ARM Cost model: Use the size of vector registers and widest vectorizable instruction to determine the max vectorization factor.

git-svn-id: https://llvm.org/svn/llvm-project/llvm/trunk@172010 91177308-0d34-0410-b5e6-96231b3b80d8

lib/Transforms/Vectorize/LoopVectorize.cpp

@@ -113,9 +113,6 @@ static const unsigned MaxLoopSizeThreshold = 32;
 /// number of pointers. Notice that the check is quadratic!
 static const unsigned RuntimeMemoryCheckThreshold = 4;
 
-/// This is the highest vector width that we try to generate.

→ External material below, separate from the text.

formula; space group; system; method; remark; result
sapphire (Al2O3); -; V_Al defect, charge -1, spin 1, about C1 symmetry, nucleus: O with 4 Al at 1.85 to 2.08 Å, 2.3 Å from the atom with the most spin, mean of 2 alike; PBEsol on HSE06 geometries; -; "isotropic ¹⁷O hyperfine coupling a -11.1 MHz; axial ¹⁷O hyperfine coupling b (A∥ = a + 2b) -11.0 MHz; quadrupole coupling eQVzz/h of ¹⁷O 3.10 MHz; net spin on the atom (in its Voronoi cell) 0.134 electrons"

-static const unsigned MaxVectorSize = 8;
-
 namespace {
 
 // Forward declarations.
@@ -523,6 +520,10 @@ public:
   /// possible.
   unsigned selectVectorizationFactor(bool OptForSize, unsigned UserVF);
 
+  /// \returns The size (in bits) of the widest type in the code that
+  /// needs to be vectorized. We ignore values that remain scalar such as
+  /// 64 bit loop indices.
+  unsigned getWidestType();
 
   /// \return The most profitable unroll factor.

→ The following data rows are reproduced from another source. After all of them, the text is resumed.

Formula	Space group	Case	Method	Remark	Result	observed
Tl3AsSe3	R3m	+2% biaxial strain in the (10-10) plane, other dimensions held	DFT (PBE)	-	E_strain 1.813 meV atom⁻¹; ⟨σ∥⟩ (tension positive) 0.429 GPa	-
tantala (Ta2O5)	Pmm2, #25	-	DFT (PBEsol)	-	length of lattice vector a 3.834 Å; b-axis lattice constant 7.310 Å; cell parameter along the c axis 6.188 Å; density 8.461 g/cm^3; mean NN distance 1.934 Å	Ta2O5 (rhombic): density = 8.2 g/cm³
nickel (Ni)	P63/mmc, #194	relaxed from P63/mmc	PET-OMat-S (machine-learned potential)	-	V/N 10.8 A^3/atom	Ni (Fm-3m): volume = 10.94 Å³/atom (293 K, diffraction)
HZO (HfZrO4)	P-4m2, #115	(001) in-plane biaxial strain of +1.6%	DFT (PBEsol)	doubtful	static dielectric constant ε0 178.5	Hf0.5Zr0.5O2 (alloy, mixed orthorhombic/tetragonal): static permittivity = 36 (298 K, 10 nm ALD film, oxygen-rich (10 s ozone dose), 1 kHz, zero bias, small-signal capacitance)
Sn3Pb3Si2	P3m1, #156	-	PBEsol+SOC	-	density of states N(E) averaged over approximately EF ± 0.2 eV 0.237 states/eV per atom	-
Sr2FeCoO6	P4/mmm	-	LAK	-	density of states N(E) averaged over approximately EF ± 0.2 eV 0.282 states/eV per atom; spin polarization P close to the Fermi level -39.19 %; largest local spin magnetic moment μ_spin 3.275 μB	-
TiGaSb	Fdd2, #43	(010) in-plane biaxial strain of +2.4%	DFT (LDA)	-	V/N 18.3 A^3/atom	-
GeSi3	P2/m, #10	+0.5% uniaxial strain parallel to [100]	PET-OMAD-S (machine-learned potential)	-	E_strain 0.259 meV atom⁻¹; applied uniaxial stress (σ > 0 for tension) 0.814 GPa	-
2H-gallium arsenide	-	-	HSE06@PBE	-	theoretical Eg 1.23 eV	GaAs (cubic, F-43m): band gap = 1.4 eV (298 K)
tin disulfide (SnS2)	-	sheet, uniaxially strained by +1% along a shortest lattice vector	PBEsol0	-	electron affinity (EA) 4.75 eV	-
TaSiC2	P63mc, #186	-	revPBE	-	density of states N(E) averaged over approximately EF ± 0.2 eV 0.361 states/eV per atom	-
MnPdAs	P-62m, #189	-	LAK	-	density of states N(E) averaged over approximately EF ± 0.2 eV 0.284 states/eV per atom; spin polarization P close to the Fermi level 59.22 %; largest local spin magnetic moment μ_spin 4.117 μB	-
gallium phosphide (GaP)	-	sheet, same cell size and shape as InP	DFT (r2SCAN)	-	Fermi-level density of states 0.374 states/eV per atom	-
HfSn2SiO8	Pmmm, #47	(001) in-plane biaxial strain of -2%	DFT (r2SCAN)	-	theoretical Eg (direct) 2.658 eV	-
Zr2CN	R-3m, #166	(0001) in-plane biaxial strain of +1%	rev-vdW-DF2	-	density of states N(E) averaged over approximately EF ± 0.2 eV 0.256 states/eV per atom; Fermi velocity averaged over the Fermi surface 8.030 10⁵ m/s	-
SnSi4C5	P3m1, #156	-	optB88-vdW	-	hole effective mass (harmonic mean over directions) 0.607 mₑ	-
SrCdPF	P4/nmm, #129	-	DFT (r2SCAN)	-	V/N 20.2 A^3/atom	-
Cd2HgSTe2	P3m1, #156	-	PET-MAD-S 1.6 (machine-learned potential)	without LO-TO splitting	ω_max(Γ) 242 cm^-1	-
WMoO6	C2/m, #12	-	PET-OMat-S (machine-learned potential)	-	V/N 14.1 A^3/atom	-
CoNiSi4	P4/mmm, #123	(001) in-plane biaxial strain of -4.5%	DFT (LDA)	without LO-TO splitting	ω_max(Γ) 458 cm^-1	-
calcium zirconate (CaZrO3)	Pnma, #62	same cell size and shape as CrZrO3	DFT (r2SCAN)	-	mean NN distance 2.042 Å; average Ca-site bond length (4 nearest neighbors) 2.119 Å	-
CuHfN2	P3m1	-4.5% uniaxial strain along [0001], other dimensions held	DFT (LDA)	doubtful	applied uniaxial stress (σ > 0 for tension) -19.10 GPa	-
In3Al2GaSe6	-	sheet, uniaxially strained by +1.5% along a shortest lattice vector	DFT (PBE)	doubtful	electron affinity (EA) 4.57 eV	-
Ba2YInSe5	Cmc21, #36	-	DFT (r2SCAN)	-	hole effective mass (harmonic mean over directions) 0.528 mₑ	-
Mn2Fe2PdNi3	Pmmm, #47	-0.75% uniaxial strain parallel to [010]	DFT (PBE)	-	net magnetization 1.84 Bohr magnetons per atom	-
Mg2InAl3O8	Cm, #8	(100) in-plane biaxial strain of -2.4%	PBEsol+D3(BJ)	-	theoretical Eg (direct) 3.307 eV	-
TiNbRu4IrAl3	Amm2, #38	(100) in-plane biaxial strain of -0.75%	DFT (r2SCAN)	-	E_strain 2.340 meV atom⁻¹; ⟨σ∥⟩ (tension positive) -3.233 GPa	-
TiNbCN	R3m, #160	[1-100]–[0001] shear strain: +1.12%	LAK	-	density of states N(E) averaged over approximately EF ± 0.2 eV 0.338 states/eV per atom	-
Pt6GeSi2	P-6, #174	at a pressure of 9 GPa	SCAN	-	density of states N(E) averaged over approximately EF ± 0.2 eV 0.197 states/eV per atom	-
CdPb3Cu2O6	P4mm, #99	-	rev-vdW-DF2	-	density 8.389 g/cm^3; mean NN distance 2.149 Å; length of lattice vector a 3.942 Å; cell parameter along the c axis 12.19 Å; average Pb-site bond length (4 nearest neighbors) 2.347 Å	-
moschelite (mercurous iodide)	-	-	HSE06@PBE	-	theoretical Eg (direct) 2.590 eV	-
Cd2Be2ZnTe5	R3m, #160	-	SevenNet-0 (machine-learned potential)	-	Hill shear modulus 13.61 GPa; E_VRH 37.01 GPa; elastic constant C11 64.70 GPa; elastic constant C12 34.22 GPa; elastic constant C13 30.74 GPa; elastic constant C33 73.98 GPa	-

   /// If UserUF is non-zero then this method finds the best unroll-factor
@@ -2621,6 +2622,20 @@ LoopVectorizationCostModel::selectVectorizationFactor(bool OptForSize,
   unsigned TC = SE->getSmallConstantTripCount(TheLoop, TheLoop->getLoopLatch());
   DEBUG(dbgs() << "LV: Found trip count:"<<TC<<"\n");
 
+  unsigned WidestType = getWidestType();
+  unsigned WidestRegister = TTI.getRegisterBitWidth(true);
+  unsigned MaxVectorSize = WidestRegister / WidestType;
+  DEBUG(dbgs() << "LV: The Widest type: " << WidestType << " bits.\n");
+  DEBUG(dbgs() << "LV: The Widest register is:" << WidestRegister << "bits.\n");
+
+  if (MaxVectorSize == 0) {
+    DEBUG(dbgs() << "LV: The target has no vector registers.\n");
+    return 1;
+  }
+
+  assert(MaxVectorSize <= 32 && "Did not expect to pack so many elements"

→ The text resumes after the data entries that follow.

r2SCAN+D3(BJ) predicts that a two-dimensional structure of monoclinic BiInSb₂Te₆ in Pm, no. 6 (1L nanosheet) has an energy of formation of -0.16 eV per atom.
TM predicts that CoRhPtAl4 in C2/m (remark: doubtful: it includes the strain energy of another functional's geometry) has an energy of formation of -0.72 eV per atom.
HSE06 gives FeIr8 in I4/mmm (remark: doubtful: it includes the strain energy of another functional's geometry) an energy of formation of -0.04 eV per atom.
GGA-PBEsol predicts that triclinic Mg₃Mn₂SnBr₁₈ in P-1, no. 2 (remark: doubtful: it relaxed to a cell whose proportions differ from the given one's by over 8%) has an energy of formation of -1.00 eV per atom.
vdW-DF3-opt1 predicts that SrTe3 in P-421m (remark: doubtful: it includes the strain energy of another functional's geometry) has an energy of formation of -0.86 eV per atom.
r2SCAN+rVV10 gives a sheet of Na2H6PtO6 in P-3 (1 layer) (remark: doubtful: it includes the strain energy of another functional's geometry) an energy of formation of -1.17 eV per atom.
GGA-PBEsol predicts that PbSn4Se5 in C2/m has an energy of formation of -0.47 eV per atom.
PET-OMat-S (machine-learned potential) predicts that monoclinic La₂Pt₈Cu₂Al₃Ga in Pm, no. 6 has an energy of formation of -0.85 eV per atom.
vdW-DF2 gives a sheet of LaHBr2 in P63/mmc (1 layer) an energy of formation of -1.88 eV per atom.
rev-vdW-DF2 gives monoclinic CuAg₃Au₄O₈ in Pm, no. 6 an energy of formation of -0.18 eV per atom.
r²SCAN gives monoclinic Ca₂Sc₃InO₈ in Cm, no. 8 an energy of formation of -3.32 eV per atom.
LDA predicts that TiNiSnS3 in P21/m (remark: doubtful: it includes the strain energy of another functional's geometry) has an energy of formation of -0.94 eV per atom.
HSE06 gives La4YSn3 in I4/mcm (remark: doubtful: it includes the strain energy of another functional's geometry) an energy of formation of -0.86 eV per atom.
LDA gives monoclinic Y₂Cu₃Al₂ in C2/m, no. 12 an energy of formation of -0.34 eV per atom.
r²SCAN gives orthorhombic TiV₂WN₂ in Imm2, no. 44 an energy of formation of -0.89 eV per atom.
GGA-PBEsol gives monoclinic Ca₄Bi₄O₈IBr₃ in Cm, no. 8 an energy of formation of -2.02 eV per atom.
optB88-vdW gives tetragonal Cr₂Co in I4/mmm, no. 139 (remark: doubtful: it includes the strain energy of another functional's geometry) an energy of formation of 0.08 eV per atom.
PET-OMat-S (machine-learned potential) predicts that hexagonal CrMo₂CN₂ in P-6m2, no. 187 has an energy of formation of -0.42 eV per atom.
PET-OMAD-S (machine-learned potential) gives Cu2Ta3NbSb6 in Fmm2 an energy of formation of -0.15 eV per atom.
SevenNet-l3i5 (machine-learned potential) gives Np4SO3 in Pm-3m an energy of formation of -1.51 eV per atom.
r²SCAN predicts that tetragonal Zr₃In₄ in P4/mbm, no. 127 has an energy of formation of -0.24 eV per atom.
r2SCAN+D3(BJ)-ATM+SOC predicts that tetragonal TaCu₅ in P4/mmm, no. 123 (remark: doubtful: it includes the strain energy of another functional's geometry) has an energy of formation of 0.07 eV per atom.
BEEF-vdW gives Ti4Ag3 in I4/mmm (remark: doubtful: it includes the strain energy of another functional's geometry) an energy of formation of -0.03 eV per atom.
RPA@r2SCAN gives MgAl2O4 spinel in Fd-3m an energy of formation of -3.36 eV per atom. Experiment gives it a formation enthalpy of -552.6 kcal/mol (spinel, 298.15 K, equilibrium).
MS2 gives monoclinic Mg₂Ge₃O₈ in C2/m, no. 12 (remark: doubtful: it includes the strain energy of another functional's geometry) an energy of formation of -2.08 eV per atom.
LDA predicts that orthorhombic Rb₂AgBr₃Cl in Amm2, no. 38 has an energy of formation of -1.44 eV per atom.
GGA-PBEsol gives monoclinic CaBi₂O₄ in C2/m, no. 12 an energy of formation of -1.77 eV per atom.
SevenNet-l3i5 (machine-learned potential) gives Ba4SiGe in R-3m an energy of formation of -0.39 eV per atom.
optB88-vdW predicts that CaCu3 in R-3m has an energy of formation of -0.12 eV per atom.
PET-OMAD-S (machine-learned potential) predicts that a sheet of TaPdTe2 in P21/c (1 layer) (remark: doubtful: it includes the strain energy of another functional's geometry) has an energy of formation of -0.35 eV per atom.
SevenNet-l3i5 (machine-learned potential) gives NbIr5Ga4 in P4/mmm an energy of formation of -0.44 eV per atom.
GGA-PBEsol predicts that monoclinic Sc₃Pd₂Al₂Ga₂ in Pm, no. 6 has an energy of formation of -0.82 eV per atom.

+         " into one vector.");
+  
   unsigned VF = MaxVectorSize;
 
   // If we optimize the program for size, avoid creating the tail loop.
@@ -2672,6 +2687,36 @@ LoopVectorizationCostModel::selectVectorizationFactor(bool OptForSize,
   return Width;
 }
 
+unsigned LoopVectorizationCostModel::getWidestType() {
+  unsigned MaxWidth = 8;
+
+  // For each block.
+  for (Loop::block_iterator bb = TheLoop->block_begin(),
+       be = TheLoop->block_end(); bb != be; ++bb) {
+    BasicBlock *BB = *bb;
+
+    // For each instruction in the loop.
+    for (BasicBlock::iterator it = BB->begin(), e = BB->end(); it != e; ++it) {
+      if (Legal->isUniformAfterVectorization(it))
+        continue;
+
+      Type *T = it->getType();
+
+      if (StoreInst *ST = dyn_cast<StoreInst>(it))
+        T = ST->getValueOperand()->getType();
+
+      // PHINodes and pointers are difficult to analyze, but we catch all other
+      // uses of the types in other instructions.
+      if (isa<PHINode>(it) || T->isPointerTy() || T->isVoidTy())
+        continue;
+
+      MaxWidth = std::max(MaxWidth, T->getScalarSizeInBits());
+    }
+  }
+
+  return MaxWidth;
+}
+
 unsigned
 LoopVectorizationCostModel::selectUnrollFactor(bool OptForSize,
                                                unsigned UserUF) {